Scottie Pippen calls for a reality check regarding the Warriors
Send Steph Curry and co. back to the 95-96 season in a time machine and the Dub nation would come undone in a 4-game series reckons the NBA legend.
The dominant Chicago Bulls team of 1995-96 would sweep the NBA's current kings Golden State in a seven-game series, Hall of Famer and former Bulls point guard Scottie Pippen said.
'Bulls in four (games),' Pippen said in an interview on the 'The Dan Patrick Show' radio show when asked which team would win such a hypothetical showdown.
Pippen teamed with Michael Jordan to lead the 1995-96 Bulls to the record 72 regular-season wins that the Warriors are now chasing.
Pippen said he thought he would have the task of guarding reigning NBA Most Valuable Player Stephen Curry while Jordan would likely guard Klay Thompson.
'I think that my size and length would bother (Curry) a little bit,' said Pippen, who also declared that he could limit Curry to 'fewer than 20 points.'
Pippen teamed with Jordan to help the Bulls win six NBA titles, including three in a row from 1996 to '98. After going 72-10 in the 1995-96 regular season they beat the Seattle SuperSonics in the NBA Finals.

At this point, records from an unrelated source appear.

Relaxed point defects in In4Al2O9 (Cmcm)

Each is one defect in a periodic cell, named by the atoms that it adds and removes. Nearby atoms may have rearranged, and its site needn't be the most stable one. Unless it was free, the lattice is the bulk crystal's, which may come from another functional.

One O vacancy (Al12In24O53, charge +2), loosely relaxed in r2SCAN:
89
Lattice="-9.9629 0 0 -4.9815 8.6313 0 0 0 -12.1834" pbc="T T T"
In -4.982 2.875 -12.173
In -9.962 5.744 -12.163
In -13.249 5.752 -12.179
In -6.678 5.751 -12.176
O -4.979 4.795 -11.191
O -9.962 7.674 -11.207
O -6.657 1.918 -11.102
O -3.307 1.916 -11.101
O -11.633 4.76 -11.102
O -8.292 4.757 -11.101
O -13.298 7.682 -11.099
O -6.627 7.681 -11.099
O -4.979 8.518 -9.256
O -4.979 2.644 -9.167
O -8.193 2.937 -9.237
O -1.763 2.936 -9.24
O -9.959 5.523 -9.18
O -13.073 5.876 -9.162
O -6.843 5.873 -9.166
Al -6.646 7.685 -9.15
O -6.832 0.114 -9.149
O -3.124 0.113 -9.149
Al -6.644 1.909 -9.148
Al -3.314 1.907 -9.15
Al -11.609 4.794 -9.147
Al -8.309 4.793 -9.147
In -4.977 4.799 -9.138
Al -13.275 7.685 -9.149
In -9.96 7.671 -9.15
In -9.959 1.923 -8.941
O -6.674 1.947 -7.221
O -3.286 1.947 -7.224
O -11.617 4.761 -7.218
O -8.305 4.763 -7.218
O -13.327 7.694 -7.224
O -6.598 7.691 -7.226
O -4.98 4.797 -7.087
O -9.961 7.665 -7.097
O -9.962 1.921 -6.94
In -6.69 0.006 -6.139
In -3.272 0.007 -6.14
In -4.98 2.88 -6.102
In -13.234 5.758 -6.108
In -9.963 5.759 -6.087
In -6.693 5.759 -6.109
In -8.249 2.89 -6.024
In -1.716 2.889 -6.024
In -4.983 8.617 -6.02
O -4.983 0.948 -5.131
O -9.965 3.858 -5.067
O -4.983 6.696 -5.115
O -8.281 0.951 -4.961
O -1.686 0.951 -4.961
O -6.641 3.843 -4.992
O -3.324 3.843 -4.992
O -11.625 6.743 -4.996
O -8.305 6.744 -4.996
Al -8.317 0.961 -3.055
In -4.985 0.952 -3.063
Al -1.654 0.962 -3.056
O -4.985 3.081 -3.084
Al -6.626 3.843 -3.073
Al -3.343 3.842 -3.072
O -13.087 5.642 -3.061
O -6.848 5.641 -3.063
In -4.986 6.681 -3.066
O -9.967 0.214 -3.009
O -8.11 2.767 -2.987
O -1.861 2.766 -2.987
In -9.967 3.836 -3.002
O -9.967 5.964 -3.016
Al -11.632 6.713 -3.043
Al -8.301 6.712 -3.043
O -11.845 8.526 -2.949
O -8.089 8.526 -2.946
O -6.575 3.871 -1.132
O -3.389 3.869 -1.131
O -11.624 6.683 -1.083
O -8.303 6.682 -1.082
O -8.394 1.004 -0.99
O -4.984 0.967 -0.989
O -1.57 1.004 -0.987
O -4.984 6.659 -1.011
O -9.964 3.706 -0.876
In -8.126 2.936 -0.101
In -1.837 2.936 -0.094
In -4.981 8.507 -0.058
In -11.657 8.617 -0.025
In -8.269 8.617 -0.027

One O vacancy (Al12In24O53, charge +1, atomic moments summing to 0.6 μB), loosely relaxed in r2SCAN:
89
Lattice="-9.9629 0 0 -4.9815 8.6313 0 0 0 -12.1834" pbc="T T T"
In -4.981 2.873 -12.168
In -9.962 5.742 -12.165
In -4.982 8.576 -12.158
O -4.98 4.8 -11.198
O -9.962 7.673 -11.204
O -6.651 1.909 -11.09
O -3.311 1.908 -11.089
O -11.627 4.77 -11.097
O -8.298 4.768 -11.096
O -13.278 7.675 -11.086
O -6.648 7.675 -11.083
In -9.96 1.912 -9.202
O -4.979 2.655 -9.168
O -8.121 2.977 -9.166
O -1.835 2.977 -9.168
O -9.96 5.526 -9.172
O -13.08 5.865 -9.156
O -6.838 5.863 -9.156
O -4.978 8.415 -9.184
O -6.829 0.111 -9.133
O -3.127 0.112 -9.131
Al -6.633 1.912 -9.134
Al -3.324 1.911 -9.134
Al -11.616 4.797 -9.135
Al -8.304 4.796 -9.135
In -4.977 4.799 -9.134
Al -13.27 7.668 -9.132
In -9.96 7.67 -9.142
Al -6.65 7.668 -9.133
O -6.635 1.93 -7.204
O -3.326 1.931 -7.205
O -11.617 4.798 -7.204
O -8.307 4.798 -7.203
O -13.295 7.67 -7.206
O -6.629 7.669 -7.206
O -9.962 1.913 -7.114
O -4.979 4.8 -7.074
O -9.962 7.664 -7.082
In -9.963 0.005 -6.102
In -6.689 0.004 -6.119
In -3.275 0.004 -6.12
In -8.266 2.879 -6.119
In -4.982 2.885 -6.073
In -1.697 2.88 -6.119
In -13.236 5.758 -6.083
In -9.964 5.755 -6.07
In -6.689 5.757 -6.084
O -4.983 0.946 -5.108
O -9.964 3.821 -5.1
O -4.983 6.72 -5.108
O -8.301 0.968 -4.992
O -1.666 0.967 -4.994
O -6.661 3.835 -4.993
O -3.305 3.835 -4.993
O -11.622 6.735 -4.979
O -8.307 6.736 -4.98
Al -8.32 0.968 -3.065
Al -1.65 0.968 -3.067
O -4.985 3.094 -3.076
Al -6.638 3.84 -3.064
Al -3.331 3.838 -3.064
O -6.836 5.643 -3.051
In -4.986 6.717 -3.054
O -9.967 0.234 -3.03
In -4.985 0.955 -3.049
O -8.11 2.764 -2.999
O -1.86 2.763 -3.001
In -9.966 3.818 -3.03
O -13.099 5.644 -3.049
O -9.966 5.952 -3.032
Al -11.631 6.711 -3.042
Al -8.302 6.71 -3.043
O -11.846 8.527 -2.98
O -8.088 8.528 -2.978
O -6.603 3.853 -1.112
O -3.361 3.852 -1.112
O -11.618 6.693 -1.094
O -8.31 6.692 -1.094
O -8.369 0.99 -1.017
O -4.984 0.962 -0.987
O -1.596 0.99 -1.014
O -4.984 6.709 -0.992
O -9.964 3.739 -0.914
In -8.177 2.908 -0.045
In -1.785 2.908 -0.04
In -13.246 5.757 -0.002
In -6.681 5.757 0.001
In -11.663 8.62 -0.018
In -8.263 8.619 -0.02

One Al vacancy (Al11In24O54, charge -3), relaxed in r2SCAN:
89
Lattice="-9.9629 0 0 -4.9815 8.6313 0 0 0 -12.1834" pbc="T T T"
In -9.95 0.024 -12.176
In -11.651 8.605 -12.182
In -8.241 2.885 -12.113
In -9.963 5.727 -12.075
In -6.697 5.763 -12.144
O -8.29 4.787 -11.28
O -10.004 1.944 -11.228
O -4.978 4.761 -11.234
O -9.924 7.704 -11.224
O -6.581 1.849 -11.121
O -3.322 1.911 -11.109
O -11.714 4.757 -11.122
O -13.284 7.665 -11.094
O -6.609 7.739 -11.115
O -10.194 5.607 -9.18
O -6.759 0.011 -9.135
O -3.087 0.134 -9.14
Al -6.617 1.814 -9.139
Al -3.32 1.917 -9.138
In -9.916 2.075 -9.138
O -4.978 2.614 -9.144
O -8.05 2.755 -9.139
O -1.889 3.006 -9.133
Al -11.72 4.826 -9.142
In -5.125 4.759 -9.145
O -13.207 5.852 -9.138
O -6.646 6.033 -9.089
In -9.85 7.564 -9.133
Al -13.282 7.671 -9.139
Al -6.556 7.746 -9.135
O -4.926 8.527 -9.144
O -6.578 1.856 -7.157
O -3.328 1.916 -7.167
O -11.69 4.777 -7.162
O -13.289 7.67 -7.185
O -6.609 7.776 -7.154
O -4.966 4.752 -7.052
O -10 1.945 -7.048
O -8.321 4.792 -6.999
O -9.924 7.695 -7.045
In -8.242 2.893 -6.165
In -6.699 5.773 -6.2
In -9.949 0.033 -6.086
In -3.263 0.004 -6.055
In -4.986 2.868 -6.056
In -1.719 2.885 -6.072
In -9.96 5.736 -6.145
In -13.263 5.752 -6.097
In -11.653 8.61 -6.103
O -4.976 0.942 -5.078
O -10.012 3.824 -5.072
O -4.997 6.716 -5.113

At 68-8 the Warriors need five wins in their last six games to break the Bulls' record of 72 wins.
Golden State coach Steve Kerr, who also played on the Bulls' 72-win team, says the record chase is taking a toll on the Warriors, just as it did on the Bulls.
'I do think that the constant questions and talk about all the stuff -- whether it's the home wins streak or the record or whatever -- I think all that stuff does take its toll whether the players know it or not or whether it's a conscious thing or not,' Kerr said Saturday, a day after the Warriors suffered their first home defeat of the season with a 109-106 loss to the Boston Celtics.
'I think the whole focus now the last six games is let's just play well,' Kerr said. 'Let's just be us, and let's make hard cuts and set good screens and be crisp offensively and smart defensively.